Public bodies 'spending millions to snoop'
A wide range of public bodies are using private detectives to do their surveillance work, with many using security firms to dodge legal restrictions, a campaign group says.
More than £3.9 million has been spent by public bodies in the last two years on paying private investigators, according to Big Brother Watch.
Among the public organisations is the Department for Transport.
It said third parties were sometimes necessary to investigate fraud.
There has been a crackdown in recent years on surveillance work by local councils, who must now seek a magistrate's warrant if they wish to carry out such investigations.
However, Big Brother Watch says some public bodies may be sidestepping that restriction by sub-contracting the work to private security companies.
In a Freedom of Information Request, it found that 29 public bodies had employed outside companies to do surveillance work in the last two years.
As well as the DfT, this included 27 councils and one public authority, who all paid private firms to undertake surveillance using powers under the Regulation of Investigatory Powers Act (Ripa).

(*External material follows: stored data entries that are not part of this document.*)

Properties predicted by machine learning for possibly hypothetical materials

[ML-r²SCAN] NiTiGe4 (space group P4/mmm): predicted E_gap = 0.00 eV
[ML-HSE06 with spin–orbit coupling] Si0.375Ge0.625/Ge0.9375Sn0.0625 on Si0.75Ge0.25(001) (remark: this method failed a lab check): barrier height for holes going from the first layer to the second layer = -0.54 eV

BaSrCrTaO6 [F-43m, no. 216] by ML-r2SCAN+rVV10 → hole mass 3.10 m_e
Na2TiF5 [P21/c] by ML-hybrid DFT (HSE06) → estimated band gap 3.41 eV
amorphous Si0.89Ca0.11O1.26N0.42 by ML-r2SCAN+rVV10 (remark: a learned potential made the glass) → Young's modulus 100 GPa
SnGe3Os4Se4 [P3m1, no. 156] by ML-r2SCAN+rVV10 → estimated band gap 0.06 eV
Ta3BC2 [I41/amd, no. 141] by ML-DFT (PBEsol) → resistivity at 300 K 19.6 μΩ cm
R-3m LaCuO2(01-12) on Fm-3m GeTe(110) by ML-r2SCAN+rVV10 with HSE06 band edges → valence offset (film less substrate) -1.94 eV
HfOSe [R3, no. 146] by ML-r2SCAN+rVV10 → electron effective mass 1.19 m_e
Mg2In2S5 [P-3m1, no. 164] by ML-r2SCAN+rVV10 → mean lattice thermal conductivity with one isotope of each element at 300 K by the Boltzmann equation in r2SCAN 6.1 W/(m K)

Properties predicted by machine learning for possibly hypothetical materials (not first-principles results)

formula, space group, case, method, phononic part of the thermal conductivity [W/m·K]
caesium triborate, C2/c, T = 300 K, ML-r2SCAN meta-GGA, 2.78
NaLa(CO₃)₂, Pmc2₁, T = 300 K, ML-r2SCAN meta-GGA, 1.78
EuCd₂Cu₃BCl₂O₇, P1̄, T = 300 K, ML-r2SCAN meta-GGA, 1.46
MgNi3(CO3)4, R32, at 300 K, ML-r2SCAN+U, 6.8
Al2AsP, I-42d, at 300 K, ML-r2SCAN+rVV10, 53
LaCuCdS₃, P2₁/m, T = 300 K, ML-r2SCAN meta-GGA, 1.50
Rb4NaCuO3, C2/m, at 300 K, ML-r2SCAN+U, 0.94
ZnFeGaO₄, R3m, T = 300 K, ML-r2SCAN meta-GGA, 22.0
BaMo(SO₄)₂, P2₁/c, T = 300 K, ML-r2SCAN+U, 1.10
AuGaSe₂, P4₂/m, T = 300 K, ML-r2SCAN+rVV10, 2.24
Ba₃SbP, Cmmm, T = 300 K, ML-r2SCAN+rVV10, 0.82
ordered Rb₀.₅Li₀.₅NO₃, Pc, T = 300 K, ML-r2SCAN meta-GGA, 0.68
LiAgBeSiS4, Pc, at 300 K, ML-r2SCAN meta-GGA, 2.82
Ba₂₀Ge₃Bi₄As₁₄, P1, T = 300 K, ML-r2SCAN+rVV10, 0.74
ZnGa₄Sb₄S, P6₃/mmc, T = 300 K, ML-r2SCAN meta-GGA, 6.5
Li₈HfSb₄, Fd3̄m, T = 300 K, ML-r2SCAN+rVV10, 1.94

Four councils used private investigators to monitor their own staff, while most of the £3.9 million spent was on one contract for Fishery Patrol flights.
However, Big Brother Watch says some 14 organisations - 10 councils and four public authorities - paid private firms to undertake surveillance that was not covered by Ripa.

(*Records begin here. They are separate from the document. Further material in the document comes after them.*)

Output of a DFT surrogate for known or invented materials

ML-DFT (r2SCAN) gives Sn3Ga2F9 (R-3c) an electron effective mass m* of 1.53 m₀.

CrN2 / ML-estimated nanoindentation hardness / 47.4 GPa

Cr5In3 / ML-estimated nanoindentation hardness / 4.78 GPa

Task: estimate the ML-r2SCAN+rVV10 result for C$_{10}$H$_{13}$BiI$_2$O$_2$ in C2/c, No. 15.
Answer: hole effective mass 3.06 m_0

Q: What does ML-r2SCAN give for CeUSbN$_2$ in I4mm, No. 107?
A: The estimated band gap is 0.00 eV.

Task: estimate the ML-r2SCAN+rVV10 result for a cubic YH$_2$(111)/TiSi$_2$(001) [Fddd] stack, fit 2 (remark: this method failed a lab check).
Answer: ideal work of separation 1.97 J/m²

Task: estimate the ML-r2SCAN result for Ba$_3$Zn$_6$Ge$_4$TeO$_{20}$ in C2/m, No. 12.
Answer: low-frequency dielectric constant 11.8

Task: estimate the ML-r2SCAN with HSE06 band edges result for ScB$_{12}$ deposited on InP(001) (remark: this method failed a lab check).
Answer: φ$_{Bn}$ 0.13 eV

Q: What does ML-r2SCAN+rVV10 with HSE06 band edges give for antisite Si on the Zn sublattice (Si$_\text{Zn}$) in Ag$_2$ZnSiTe$_4$ in I$\bar{4}$, No. 82 (growth conditions most conducive to defect formation) (remark: further charges may be stable)?
A: The defect formation enthalpy with the Fermi energy at midgap is 1.48 eV.

Q: What does ML-r2SCAN give for the carbon–copper anti-site defect pair in Al$_3$CuC$_8$ in R$\bar{3}$m, No. 166 (charge: 0)?
A: The close anti-site pair energy is 2.96 eV.

Task: estimate the ML-r2SCAN result for CaLaCu$_2$As$_2$ in P$\bar{3}$m1, No. 164.
Answer: bulk modulus 79 GPa

Task: estimate the ML-r2SCAN result for Ca$_3$Tm$_4$O$_9$ in R3, No. 146.
Answer: optical permittivity ε$_{opt}$ 3.65

Q: What does ML-HSE06 give for a P-site vacancy (V$_\text{P}$) in ZnInPSe in R3m, No. 160 (remark: further charges may be stable)?
A: The (0/+) charge transition level above the VBM is 1.06 eV.

Q: What does ML-PBEsol give for Ni$_2$Be$_3$Si in P$\bar{1}$, No. 2?
A: The resistivity ρ at 300 K is 15.9 μΩ·cm.

Task: estimate the ML-r2SCAN+rVV10 result for monolayer antimonene on Mg(10-10).
Answer: unrelaxed interfacial cleavage energy 0.63 J/m²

Estimates, from a fitted model

Columns: ML-estimated index of refraction; ML-estimated melting point T_m [K]
La2Rb2OsO6, 2.17, 1621
Cs12TbFe3Ag3Cl24, 1.68, 784
Ca3Ti5Zn2O15, 2.26, 1789
Nd2MoS6, 3.09, 1556
Sn0.67Si0.33O2, 1.92, 1925
CuBrLaTa2O7, 2.18, 1686
lutetium scandate (LuScO3), 2.08, 2445
Lu2Fe3Si3O12, 1.84, 1761
NaCs3O2, 1.94, 781
I0.15Cl1.85, 1.97, 261
C4O4N2TeBr2, 1.82, 481
LiBrO3, 1.71, 567
Al0.998Fe0.002KO2, 1.59, 1792
Ni3AlI9, 2.44, 750
Na2TeBr6, 2.09, 737
LiLu0.97Ho0.03F4, 1.47, 1153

Within ML-r2SCAN shifted to the HSE06 gap, lithium magnesium fluoride (LiMg₂F₅) [#63] is found to have an Abbe value of 124.

calcium silver magnesium fluoride (CaAg₂MgF₆) [#14] was studied in ML-r2SCAN shifted to the HSE06 gap, where its Abbe value equals 64.

C32H22As2S4O2 [P-1] was studied in ML-r2SCAN+rVV10 shifted to the HSE06 gap, where its Abbe value equals 11.

Within ML-r2SCAN+rVV10 shifted to the HSE06 gap, B₁₀H₁₀Cl₂ZnN₂O₂ [#15] is found to have an Abbe value of 36.

cesium calcium bromide (CsCaBr₃) [#140] was studied in ML-r2SCAN+rVV10 shifted to the HSE06 gap, where its Abbe value equals 37.

Within ML-r2SCAN shifted to the HSE06 gap, sodalite (Na₄Al₃Si₃O₁₂Cl) is found to have an Abbe value of 67.

Within ML-r2SCAN shifted to the HSE06 gap, CaAl6MoPtO15 [P-31c] is found to have an Abbe value of 14.

V3ScO9 [Cc] was studied in ML-r2SCAN shifted to the HSE06 gap, where its Abbe value equals 17.

Within ML-r2SCAN shifted to the HSE06 gap with spin–orbit coupling, samarium copper oxide (SmCuO₂) [#166] is found to have an Abbe value of 16.

Cs2LiCrH6 [P21/c] was studied in ML-r2SCAN shifted to the HSE06 gap, where its Abbe value equals 29.

Sr₄BiSb₂Pb₂I₃ [#12] was studied in ML-r2SCAN shifted to the HSE06 gap with spin–orbit coupling, where its Abbe value equals 7.

Within ML-r2SCAN+rVV10 shifted to the HSE06 gap, potassium silver gallium chloride (KAgGa₂Cl₈) [#148] is found to have an Abbe value of 44.

KNpIn2H6Pt3Br9 [C2/m] was studied in ML-r2SCAN+rVV10 shifted to the HSE06 gap, where its Abbe value equals 9.

Within ML-r2SCAN shifted to the HSE06 gap, gadolinium tin oxide (Gd₂Sn₂O₇) [#2] is found to have an Abbe value of 37.

Within ML-r2SCAN shifted to the HSE06 gap, RaGe4O9 [Pna21] is found to have an Abbe value of 53.

BaCaOTe [#156] was studied in ML-r2SCAN+rVV10 shifted to the HSE06 gap, where its Abbe value equals 12.

Within ML-r2SCAN shifted to the HSE06 gap, NaLaAs2S6 [F-43m] is found to have an Abbe value of 12.

RaCaAsO(PO₄)₂ [#14] was studied in ML-r2SCAN+U shifted to the HSE06 gap, where its Abbe value equals 54.

AgBS4O14 [P21/c] was studied in ML-r2SCAN shifted to the HSE06 gap, where its Abbe value equals 77.

HfPa2NiF16 [R32] was studied in ML-r2SCAN shifted to the HSE06 gap, where its Abbe value equals 51.

ZnGaAlS4 [I-4] was studied in ML-r2SCAN shifted to the HSE06 gap, where its Abbe value equals 21.

NbB₅O₁₀ [#14] was studied in ML-r2SCAN shifted to the HSE06 gap, where its Abbe value equals 39.

RbKCF6 [P312] was studied in ML-r2SCAN shifted to the HSE06 gap, where its Abbe value equals 115.

Within ML-r2SCAN shifted to the HSE06 gap, TbSbO₄ [#141] is found to have an Abbe value of 39.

| crystal | symmetry | functional | rms Fermi velocity [×10⁵ m/s] |
|---|---|---|---|
| barium yttrium phosphide (BaY<sub>3</sub>P<sub>4</sub>) | P2/c, monoclinic | ML-r²SCAN+rVV10 | 3.70 |
| Ca<sub>2</sub>PtAu<sub>3</sub>Al<sub>4</sub> intermetallic | P-4m2, tetragonal | ML-r²SCAN | 6.77 |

Its director, Nick Pickles, said the revelations proved that surveillance laws were "not fit for purpose".
"The government has acted to control surveillance by local councils but this research shows more than ever before public bodies are using private detectives to do their snooping," he said.

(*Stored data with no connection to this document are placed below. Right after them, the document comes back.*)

* hexagonal TiV$_{2}$B$_{6}$ (space group P6/mmm): ML-r2SCAN v$_{l}$ 10.50 km/s
* hexagonal BaCdGa (space group P$\bar{6}$m2): ML-r2SCAN ε″ (interband, 0.75 eV) 26.6
* tetragonal Co$_{4}$ZnIn$_{5}$ (space group P4/mmm): ML-r2SCAN position of the reflectivity dip 468 nm
* Li2Al2SiS6 (space group Pmn21): ML-r2SCAN largest longitudinal piezoelectric charge coefficient 5.1 pC/N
# Surrogate-model predictions (not first-principles results)

Calculations on CaAl$_{3}$C$_{2}$N (#194) with ML-r2SCAN yield an energy offset between the first and second valence bands of 0.00 eV.

With ML-r2SCAN+U, we obtain for BaMn(VO$_{4}$)$_{2}$ (#12) (at a temperature of 300 K) a median velocity of the phonons responsible for heat conduction of 2.4 km/s.

With ML-r2SCAN, we obtain for Si$_{2}$Bi$_{2}$Se$_{2}$O$_{5}$ (#54) (at a temperature of 300 K) a lattice thermal conductivity along the c axis of 1.1 W/m·K.

Calculations on BaScTaO$_{6}$ (#149) with ML-r2SCAN yield a SOC-corrected formation energy of -3.0 eV/atom.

Task: estimate the ML-r²SCAN+rVV10 result for Na6GeBi2Se13 (space group Pm).
Answer: rigidity modulus 12.7 GPa

Q: What does ML-r²SCAN+rVV10 give for Rb3LiU3S8 (space group No. 166)?
A: The average electron effective mass is 4.8 mₑ.

Q: What does ML-r2SCAN meta-GGA give for ZnPbO2 (space group No. 11)?
A: The electronic contribution to the dielectric constant from r2SCAN is 5.31.

Task: estimate the ML-r2SCAN meta-GGA result for Tb4FeSn6Ge6 (space group No. 229).
Answer: rigidity modulus 36.0 GPa

Q: What does ML-HSE06 hybrid DFT give for the FrAsP2O8(0001) surface (space group No. 147) (from the bulk band edges)?
A: The valence band maximum below the vacuum level is 6.41 eV.

Task: estimate the ML-r²SCAN+rVV10 result for amorphous Hf19.8Zn17.8Y2O60.4 (remark: a learned potential made the glass).
Answer: modulus of elasticity 121 GPa

Q: What does ML-r²SCAN+rVV10 with HSE06 band edges give for RuAl(110)/GeO2(110) (rutile type)?
A: The Schottky barrier height for electrons is 0.80 eV.

Task: estimate the ML-HSE06 hybrid DFT result for an arsenic atom occupying a magnesium lattice site (As(Mg)) in kesterite copper magnesium tin sulfide (remark: further charges may be stable).
Answer: donor level (+1/0) above Ev 1.10 eV

Task: estimate the ML-r²SCAN+rVV10 with HSE06 band edges result for monolayer SnS2/TaSe2 (remark: this method failed a lab check).
Answer: Schottky barrier height for electrons 0.65 eV

Q: What does ML-r2SCAN meta-GGA give for Ho(OH)3 (space group P63/m)?
A: The bulk modulus is 83 GPa.

Q: What does ML-r2SCAN meta-GGA give for the Mo5Si3/AlN(0001) metal-semiconductor junction?
A: The interface energy E_int is 2.73 J/m².

Task: estimate the ML-r2SCAN meta-GGA result for ZrTlSnSbO8 (space group No. 187).
Answer: effective hole mass 2.68 mₑ

Q: What does ML-DD-RSH-CAM give for a gold atom occupying a bismuth lattice site (Au(Bi)) in eulytite-type bismuth germanate (remark: further charges may be stable)?
A: The donor level (+1/0) above Ev is 1.63 eV.

Q: What does ML-r2SCAN meta-GGA give for the V2PdFe(110) surface (space group No. 225)?
A: The work function is 4.45 eV.

Task: estimate the ML-r²SCAN+rVV10 result for Cmmm BiTi8O7(010) on P63mc GaN(10-10) (remark: this method failed a lab check).
Answer: work of separation W_sep 1.90 J/m²

Q: What does ML-r²SCANh give for Al3Si6Ag3Te4As14 (space group No. 13)?
A: The formation enthalpy is -0.21 eV atom⁻¹.

Task: estimate the ML model of a dielectric-dependent hybrid + spin-orbit coupling result for β-Al0.5Ga1.5O3/β-Al1.5In0.5O3 on β-Al0.5In0.5GaO3(010) (remark: this method failed a lab check).
Answer: valence band offset Ev(β-Al0.5Ga1.5O3) − Ev(β-Al1.5In0.5O3) 0.36 eV

Task: estimate the ML-r2SCAN meta-GGA result for YScMgAl (space group No. 216).
Answer: plasma frequency 3.06 eV

Q: What does ML-r²SCAN+U give for RbPu(CO3)2 (space group No. 15)?
A: The average electron effective mass is 18.2 mₑ.

Q: What does ML-HSE06 hybrid DFT give for Lu3Zr2Sb9Se2S20 (space group P21)?
A: The predicted band gap is 1.78 eV.

Task: estimate the ML-r²SCAN+rVV10 result for amorphous Si30.5Hf8.2La2.5O14.1N44.7 (remark: a learned potential made the glass).
Answer: density 4.74 g/cm^3

Task: estimate the ML-r²SCAN with HSE06's shift result for amorphous AlInAsSe (atomic ratio Al:In:As:Se = 23:11:44:22) (remark: a learned potential made the glass; this method failed a lab check).
Answer: predicted Eg (Tauc) 1.50 eV

Q: What does ML-r2SCAN meta-GGA give for Ni2Ge on InGaP2(110)?
A: The interface energy E_int is 0.85 J/m².

Q: What does ML-r²SCAN+U give for Mg3ZnO4 (space group No. 65) (remark: without LO-TO splitting)?
A: The highest optical phonon frequency at Γ is 587 cm^-1.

"The law is at breaking point and public bodies shouldn't be able to dodge the legal checks on them by using private investigators."
Communities secretary Eric Pickles said the government had clamped down on the overuse and abuse of surveillance powers by town halls.
"Such powers can only be used for serious crimes, and require a magistrates' warrant. It is totally unacceptable if councils are trying to sidestep these important new checks and they should be held to account for acting outside the law," he said.
A Department for Transport spokeswoman said: "The department and its executive agencies take potential fraud very seriously and it is sometimes necessary to involve a third party to investigate such claims in order to protect taxpayers' money.
"For example, on occasions the Highways Agency and the Driving Standards Agency have commissioned private investigators in cases of driving test fraud and potentially fraudulent personal injury claims."